Attorney Rodolfo Felicio, 66, of the Philippines was killed by four gunmen on 24 August 2014 at Taytay, Rizal while he was working on a number of land dispute cases. Felicio was an active member of the National Union of Peoples’ Lawyers and specialised in cases involving land disputes and the displacement of urban poor.
Russian lawyer Tatyana Akimtseva was gunned down in front of her apartment building in central Moscow on 12 September 2014. She had been representing a Russian businessman who had testified in court against the leader of a powerful gang. The gang leader was later sentenced to life imprisonment. Russian lawyers have since proposed an amendment to the Criminal Code, to raise the liability for endangering attorneys in the line of duty.
Iraqi human rights lawyer Samira Saleh al-Nuaimi was publicly executed in Mosul city on 22 September 2014 by members of the Islamic State (ISIS).
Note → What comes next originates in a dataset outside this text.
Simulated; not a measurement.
{"series": "Adsorption of the compounds MCl4 on GaN(10-10), with one OH on each top Ga and one H on each top N", "what_changes": "the central atom M", "about": "These values are gathered from the members' own records, and the series may have further members that aren't given here. A pair of members is compared in the methods that have both. The methods disagree on it if two put it in opposite orders, each by more than any stated margin, and it's otherwise too close to tell if one is within that margin. Signs are counted likewise. A percentage is null where the mean size is within the margin. Agreement between methods doesn't show that they're right.", "quantities": [{"quantity": "adsorption energy, in eV", "methods_and_checks": ["Plane-wave PAW DFT, with one adsorbate in a periodic slab's cell. A learned potential proposed the poses, r²SCAN+rVV10 relaxed the best, and the other functionals took its lowest structure, which they relaxed again on metals and left as it was elsewhere, so another form may be lower in them. Each value is for the lowest structure found in which the adsorbate stays whole, counted from the clean slab and the free adsorbate, and is negative for binding. A member that reacted in every start has no such value, and is missing. Reactions weren't searched for and no barrier was calculated, so a member with no remark on a lower product may be only metastable too. Members can also differ in their cell, as each one's coverage shows, and unlike surfaces in their slab's thickness and in how fully they're ended."], "members": [{"member": "SiCl4", "note": "1.0 per nm²; Si bonded to the surface's O at 1.87 Å, hydrogen-bonded; the search also met a lower product of a reaction, at -1.71 eV in r²SCAN+rVV10; its class is unchecked against measurements", "r²SCAN+rVV10": -0.74, "rev-vdW-DF2": -0.53, "RPBE-D3": -0.34, "HSE06-D3": -0.84, "ωB97M-V": -0.84}, {"member": "TiCl4", "note": "1.0 per nm²; Ti bonded to the surface's O at 2.14 Å, hydrogen-bonded; its class is unchecked against measurements", "r²SCAN+rVV10": -1.8, "rev-vdW-DF2": -1.44, "RPBE-D3": -1.45, "HSE06-D3": -1.92, "ωB97M-V": -1.89}, {"member": "HfCl4", "note": "1.0 per nm²; Hf bonded to the surface's O at 2.22 Å, hydrogen-bonded; its class is unchecked against measurements", "r²SCAN+rVV10": -2.54, "rev-vdW-DF2": -2.13, "RPBE-D3": -2.03, "HSE06-D3": -2.66, "ωB97M-V": -2.72}], "agreement": {"margin": 0.05, "all methods": {"on_each_member's_sign": {"agree": 3, "disagree": 0}, "on_each_pair's_order": {"agree": 3, "disagree": 0}}, "rev-vdW-DF2 against r²SCAN+rVV10": {"on_each_member's_sign": {"agree": 3, "disagree": 0}, "on_each_pair's_order": {"agree": 3, "disagree": 0}, "mean_difference": 0.327, "mean_absolute_difference_as_percent_of_the_mean_size": 19.3, "mean_absolute_difference_in_changes_between_members_as_percent_of_their_mean_size": 11.1}, "RPBE-D3 against r²SCAN+rVV10": {"on_each_member's_sign": {"agree": 3, "disagree": 0}, "on_each_pair's_order": {"agree": 3, "disagree": 0}, "mean_difference": 0.42, "mean_absolute_difference_as_percent_of_the_mean_size": 24.8, "mean_absolute_difference_in_changes_between_members_as_percent_of_their_mean_size": 8.9}, "HSE06-D3 against r²SCAN+rVV10": {"on_each_member's_sign": {"agree": 3, "disagree": 0}, "on_each_pair's_order": {"agree": 3, "disagree": 0}, "mean_difference": -0.113, "mean_absolute_difference_as_percent_of_the_mean_size": 6.7, "mean_absolute_difference_in_changes_between_members_as_percent_of_their_mean_size": 1.1}, "ωB97M-V against r²SCAN+rVV10": {"on_each_member's_sign": {"agree": 3, "disagree": 0}, "on_each_pair's_order": {"agree": 3, "disagree": 0}, "mean_difference": -0.123, "mean_absolute_difference_as_percent_of_the_mean_size": 7.3, "mean_absolute_difference_in_changes_between_members_as_percent_of_their_mean_size": 5.0}}}]}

ISIS stated that she was executed for apostasy on charges relating to “abandoning Islam”. The Lawyers for Lawyers organisation says she was abducted and tortured for five days before her murder after a post she made on Facebook, criticising the destruction of places of worship by ISIS in Mosul as “barbaric”. Al-Nuaimi had been active in working on detainee rights and poverty.
Another Russian lawyer, Vitaliy Moiseyev, and his wife Elenz Moiseyeva were both murdered near Moscow on 24 October 2014. The couple were reportedly shot at least 30 times. Moiseyev represented the same key witness in a case against a criminal gang as murdered lawyer Tatyana Akimtseva. The day before the murders the leader and other members of the gang had been found guilty of committing 22 murders and a number of other serious crimes. Moiseyev was due to testify in a separate case against leaders of another gang.
Bhima Yadav, 45, was fatally shot while in his home by two assailants who arrived on a motorbike on 23 December 2014 in Behlolpur, Noida, India. Police say the murder appears to have resulted from Yadav’s failure to obtain an order in his clients’ favour in an ongoing land dispute in which he had acted for four years. Yadav had taken a fee from his clients to get them bail after they were arrested but he was unable to obtain bail for all of them.
Another Indian lawyer, Devendra Khandelwal, 55, was lured to a bar near the district court in Indore on 23 December 2014, kidnapped and subsequently murdered. Khandelwal was involved in a case to determine ownership of a piece of land. Four alleged killers were subsequently charged and they were beaten up by angry lawyers when they appeared in court. Indore lawyers are now demanding enactment of a Lawyers Protection Act.